Why Tunnel instead of classic port forwarding?
In the classic model, a service is exposed to the internet via firewall or router. This both makes the origin IP visible and creates a direct attack surface.
With the Tunnel approach:
- no inbound port is opened from the outside world
- the origin IP stays hidden
- TLS, WAF, and Access policies are applied at the edge layer
- publishing and rolling back services becomes far more controllable
Installation logic
The basic flow looks like this:
- Install
cloudflaredon the server. - Connect the tunnel to your Cloudflare account.
- Point a DNS record at the tunnel.
- The reverse proxy layer can be Nginx or the service directly.
- If needed, add identity-controlled access via Cloudflare Access.
Example approach
cloudflared tunnel login
cloudflared tunnel create erp-panel
cloudflared tunnel route dns erp-panel erp.example.com
Then a sample config.yml:
tunnel: erp-panel
credentials-file: /etc/cloudflared/erp-panel.json
ingress:
- hostname: erp.example.com
service: http://127.0.0.1:8080
- service: http_status:404
Using it together with a reverse proxy
I typically still keep an Nginx layer on the inside.
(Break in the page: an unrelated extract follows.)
A fitted model's guesses for possibly hypothetical materials (not first-principles results):

Calculations on Al2O3-MgO-SiO2 glass (34.2 mol% Al2O3 and 16.1 mol% SiO2, balance MgO) with an ML model of a learned potential yield a density of 2.80 g/cm³. Calculations on the junction between β-In2O3 and β-AlIn0.5Ga0.5O3, coherently strained to (−201)-oriented β-Ga2O3 with an ML model of a dielectric-dependent hybrid with spin–orbit coupling (remark: this method failed a lab check) yield a conduction band discontinuity ΔEc (positive if higher in β-AlIn0.5Ga0.5O3) of 1.18 eV.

There are two big advantages to this:
- It becomes easier to separate application logs by service.
- You also get a consistent routing layer on the internal network.
Nginx example:
server {
listen 8080;
server_name erp.internal;
location / {
proxy_pass http://127.0.0.1:3000;
proxy_set_header Host $host;
proxy_set_header X-Forwarded-For $proxy_add_x_forwarded_for;
proxy_set_header X-Forwarded-Proto $scheme;
}
}
In which scenarios is it most useful?
- Publishing an ERP or admin panel
- Giving secure dashboard access to remote teams
- Quickly publishing temporary PoC environments
- Protecting internal APIs with Access policies
- Completely hiding the origin IP from the outside world
Points to keep in mind
- Just setting up the Tunnel isn’t enough — Access policy must also be considered.
- The local firewall on the origin server should still be active.
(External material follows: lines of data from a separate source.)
compound & symmetry & system & theory & remark & result \\
\hline
Bi(0001) on PtCoO2(11−20) (delafossite structure) & - & - & ML-r²SCAN+rVV10 & this method failed a lab check & separation work 1.10 J m-2 \\
TiMn$_{3}$Nb$_{6}$ (31$\bar{1}$) & P2$_{1}$/m, no. 11 & - & ML-BEEF-vdW, on RPBE's structures & - & adsorption energy ΔE$_{ads}$ of OOH calculated with the BEEF-vdW functional 1.68 eV \\
Ruddlesden–Popper Ba$_{3}$Zr$_{2}$O$_{7}$ & - & C dopant on an O site & ML-r²SCAN with HSE06 band edges & further charges may be stable & charge-state transition level (+/0) referenced to the VBM 2.72 eV \\
InGaN$_{2}$(100) [wurtzite (11-20)]/cubic C(111) interface & - & - & ML-r²SCAN+rVV10 with HSE06 band edges & - & valence band offset of InGaN$_{2}$ with respect to C -0.25 eV \\
CoOI bilayer & - & - & ML-r²SCAN+rVV10 & this method failed a lab check & work of adhesion (W$_{ad}$) 0.282 J m-2 \\
Dy2CuSi2 & C2/m & (001) surface & ML-r2SCAN meta-GGA & - & WF 3.37 eV \\
Ge$_{4}$As$_{2}$Te$_{7}$(0001) on top of AlInAs$_{2}$(100) [zincblende (110)] & - & - & ML-r²SCAN+rVV10 & this method failed a lab check & ideal work of separation (W$_{sep}$) 0.31 J m-2 \\
RaVSi$_{2}$O$_{7}$ & I4/mmm, no. 139 & - & ML-r²SCAN+U & - & shear modulus G 48.2 GPa \\
ReP$_{4}$ & Pbca, no. 61 & - & ML-r2SCAN meta-GGA & - & m$_{e}$* 0.97 m_e \\
Tl2KBi2Ta3O12 & P21/m & - & ML-r²SCAN+rVV10 & - & shear modulus G 43.9 GPa \\
CaH$_{2}$(001) on top of GaSb(110) & - & - & ML-r²SCAN+rVV10 & this method failed a lab check & ideal work of separation (W$_{sep}$) 0.76 J m-2 \\
C13H11ClO3S & P-1 & - & ML-HSE06 hybrid DFT & - & estimated band-gap energy 4.16 eV \\
Pd3P on Ge(111) & - & - & ML-r²SCAN with HSE06 band edges & this method failed a lab check & E$_{c}$ − E$_{F}$ at the interface 0.63 eV \\
PtGe/O-terminated diamond(100) & - & - & ML-r²SCAN with HSE06 band edges & this method failed a lab check & E$_{c}$ − E$_{F}$ at the interface 3.10 eV \\
KAsS$_{3}$ & C2/m, no. 12 & - & ML-HSE06 hybrid DFT & - & estimated band-gap energy 2.40 eV \\
Pd$_{16}$S$_{7}$(110) on top of WSe$_{2}$(0001) & - & - & ML-r²SCAN+rVV10 & this method failed a lab check & ideal work of separation (W$_{sep}$) 0.89 J m-2 \\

- Log streams should be retained on both the Cloudflare and origin sides.
- For single services, health-check and timeout behaviors should be tested.
Conclusion
When used correctly, Cloudflare Tunnel is not just a convenient publishing tool but becomes a serious security and operations standard. The idea of publishing a service without opening ports offers a particularly valuable layer in modern infrastructures.